The team’s repositories include a number of services that still build and ship on Debian Jessie and Stretch. The new CI on GitHub Actions had to keep building them, even though the underlying Node.js compatibility between GitHub’s actions and the old glibc on those distributions was the central problem. This post is about the stack of CI images we built, and the workarounds we use to keep actions/checkout running on systems that GitHub no longer expects you to use.

Why Old Debian Was Still There

Several production services are pinned to Jessie or Stretch because the business has not yet funded the rebuild against a newer Debian release. Rebuilding the package on Bookworm is straightforward; what is not straightforward is the regression testing that follows, especially for the Kamailio and SEMS components that talk to the carrier network. Until the product side gives the budget for that work, the build pipelines have to keep producing Jessie and Stretch packages from the same source as the modern ones.

The Image Stack

The CI images are organised in three layers per Debian distribution. A small base image installs the distribution itself with the right sources.list and a stable apt configuration. A generic image on top of that adds the tools the workflows need: build-essential, devscripts, debhelper, lintian, javahelper, maven, the JFrog CLI, the GitHub CLI, and a usable Node.js. Per-service variants on top of the generic image add service-specific dependencies for components like Kamailio or SEMS.

The full set covers Jessie, Stretch, Buster, Bullseye and Bookworm. There is also a separate “runner image” used by the workflow shell itself, based on node:lts-alpine, which carries bash, git, gh, the JFrog CLI, jq, yq, xmllint, docker and docker-cli-compose. That image is what the workflow steps execute in when they are not building a package; the per-distribution images are what the package build steps run in.

The Node.js Problem

Most of GitHub’s first-party actions are JavaScript actions: GitHub ships a Node binary inside the runner and the action’s index.js runs against it. When actions/checkout@v3 was the current version it shipped Node 16. When actions/checkout@v4 released, it jumped to Node 20. Node 20’s binary requires a newer glibc than Debian Jessie has, so @v4 simply fails to start on a Jessie container. The workaround is to pin actions/checkout to @v3 in every workflow that targets Jessie or Stretch, with a comment explaining why so the next person to bump dependencies does not break the build.

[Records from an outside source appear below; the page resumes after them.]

Simulation summary

β′-CdAg, Li-on-Ag substitution, 12.5% Li by DFT-r2SCAN -> mean density of states in a window of roughly ±0.4 eV centred on EF 0.242 states/eV per atom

Simulation summary

At the r²SCAN level, the (110) zinc-blende carborundum surface (20.1 Å thick hydrogen-passivated film) shows an ionization energy of 5.26 eV.
At the r²SCAN level, the (010) monoclinic zirconium oxide surface (5.2 Å slab) shows an ionization energy of 4.02 eV.
At the GGA-PBE level, the (100) surface of MgCoO2 (space group Pmn21) (6.6 Å film) (remark: not the ground state) shows an ionization energy of 3.90 eV.
According to BLYP, the (110) B1 aluminium nitride surface (21.5 Å slab) has an ionization energy of 4.34 eV. As measured, AlN (P63mc) has an ionisation energy of 9.5 eV (air-exposed epitaxial film, unchanged after sputter and anneal, synchrotron ARUPS).
According to GGA-PBE, the (0001) alpha-quartz silicon dioxide surface (9.1 Å slab) has an ionization energy of 8.34 eV. In the lab, SiO2 (amorphous) shows an ionisation energy of 9.4 eV.
At the HSE06@PBE level, the (001) rock-salt calcia surface (space group Fm$\bar{3}$m, no. 225) (9.6 Å slab) shows an ionization energy of 5.30 eV.
According to HSE, the (010) SnSiO$_{4}$ surface (space group P2$_{1}$/c, no. 14) (6.8 Å slab) has an ionization energy of 9.12 eV.
According to WC, the (001) rock-salt silver(I) chloride surface (13.6 Å slab) has an ionization energy of 5.32 eV. When AgCl (Fm-3m) is measured, the ionisation energy is 7.55 eV (UPS).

Simulation summary

Cl-covered Si(001)-2×1, neutral N atom on Si's site, 2.36 nm² cell by RPBE//r2SCAN+rVV10 (remark: r2SCAN+rVV10 missed its lab check; includes a rearrangement of the surface) → E_seg, 9th → 3rd layer, between dimer rows (negative if favorable) 0.18 eV, segregation energy from the ninth to the third atomic layer (under a dimer row), negative if favourable -0.45 eV, E_seg(9→4), inter-row site, negative = favourable 0.14 eV, energy change on moving the atom from the ninth to the fourth layer, beneath a dimer row -0.27 eV, E(layer 6) − E(layer 9) 0.01 eV
hydrogen-covered silicon (001) 2×1 surface, neutral S atom on Si's site, in-plane supercell area 2.36 nm² by HSE06-D3(BJ)//r2SCAN+rVV10 (remark: r2SCAN+rVV10 missed its lab check) → E_seg, 9th → 3rd layer, between dimer rows (negative if favorable) 0.01 eV, E_seg(9→4), inter-row site, negative = favourable 0.12 eV, energy change on moving the atom from the ninth to the fourth layer, beneath a dimer row -0.02 eV, E(layer 6) − E(layer 9) -0.03 eV
clean Si(001)-2×1 with its outermost two layers replaced by Ge, neutral As atom on Si's site, in-plane supercell area 2.36 nm² by HSE06-D3(BJ)//r2SCAN+rVV10 (remark: r2SCAN+rVV10 missed its lab check; the reference has a trapped carrier, so it depends on that one's depth) → E_seg, 9th → 3rd layer, between dimer rows (negative if favorable) -0.21 eV, segregation energy from the ninth to the third atomic layer (under a dimer row), negative if favourable -0.49 eV, E_seg(9→4), inter-row site, negative = favourable -0.19 eV, E(layer 6) − E(layer 9) -0.16 eV
clean 2×1 Si(001) with all top-layer sites occupied by germanium, neutral In atom on Si's site, in-plane supercell area 2.36 nm² by HSE06-D3(BJ)//r2SCAN+rVV10 (remark: r2SCAN+rVV10 missed its lab check; its electronic state is in doubt; may include the trapping of the dopant's carrier) → E_seg, 9th → 3rd layer, between dimer rows (negative if favorable) -0.43 eV, E_seg(9→4), inter-row site, negative = favourable -0.34 eV, E(layer 6) − E(layer 9) -0.07 eV
clean Si(001)-2×1 with its outermost two layers replaced by Ge, neutral Al atom on Si's site, in-plane supercell area 2.36 nm² by rev-vdW-DF2//r2SCAN+rVV10 (remark: r2SCAN+rVV10 missed its lab check) → E_seg, 9th → 3rd layer, between dimer rows (negative if favorable) -0.66 eV, E_seg(9→4), inter-row site, negative = favourable -0.39 eV, energy change on moving the atom from the ninth to the fourth layer, beneath a dimer row -0.24 eV, E(layer 6) − E(layer 9) -0.13 eV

Inside the per-distribution image, the system Node is also too old to run modern actions. The Jessie image installs Node 16 through NVM at build time, because Node 16 is the latest line that still runs against the glibc shipped with Jessie. Node 18 and Node 20 do not. The image is careful to install Node into a path that the workflow PATH picks up, because the action runner shells out to node and expects to find a working interpreter.

Smaller Workarounds

A handful of small fixes accumulated over the year:

  • The gh CLI is installed from the upstream apt repository, not from Debian, because Jessie’s archive stops well before gh existed.
  • libxml2-utils is added to the per-distribution images because the workflows parse pom.xml with xmllint.
  • default-mysql-client is added to every distribution because some workflow steps need to talk to a MySQL server.
  • The slim runner image carries GNU grep. The Alpine busybox grep does not support regular expressions in a way the workflows expect.
  • git config --global --add safe.directory . runs early in every workflow, because modern git refuses to operate on a working tree that is not owned by the current user, and the container runs as root.

Added Later

The Bookworm distribution was added to the stack in November, so the modern services now have a current Debian image to build against. The Jessie and Stretch images stay where they are and continue to use actions/checkout@v3. When upstream releases @v5 against Node 22 (or newer), the same pattern will apply: the modern services move forward, the legacy services stay pinned to whichever version still runs against their glibc, and the comment in the workflow file explains why.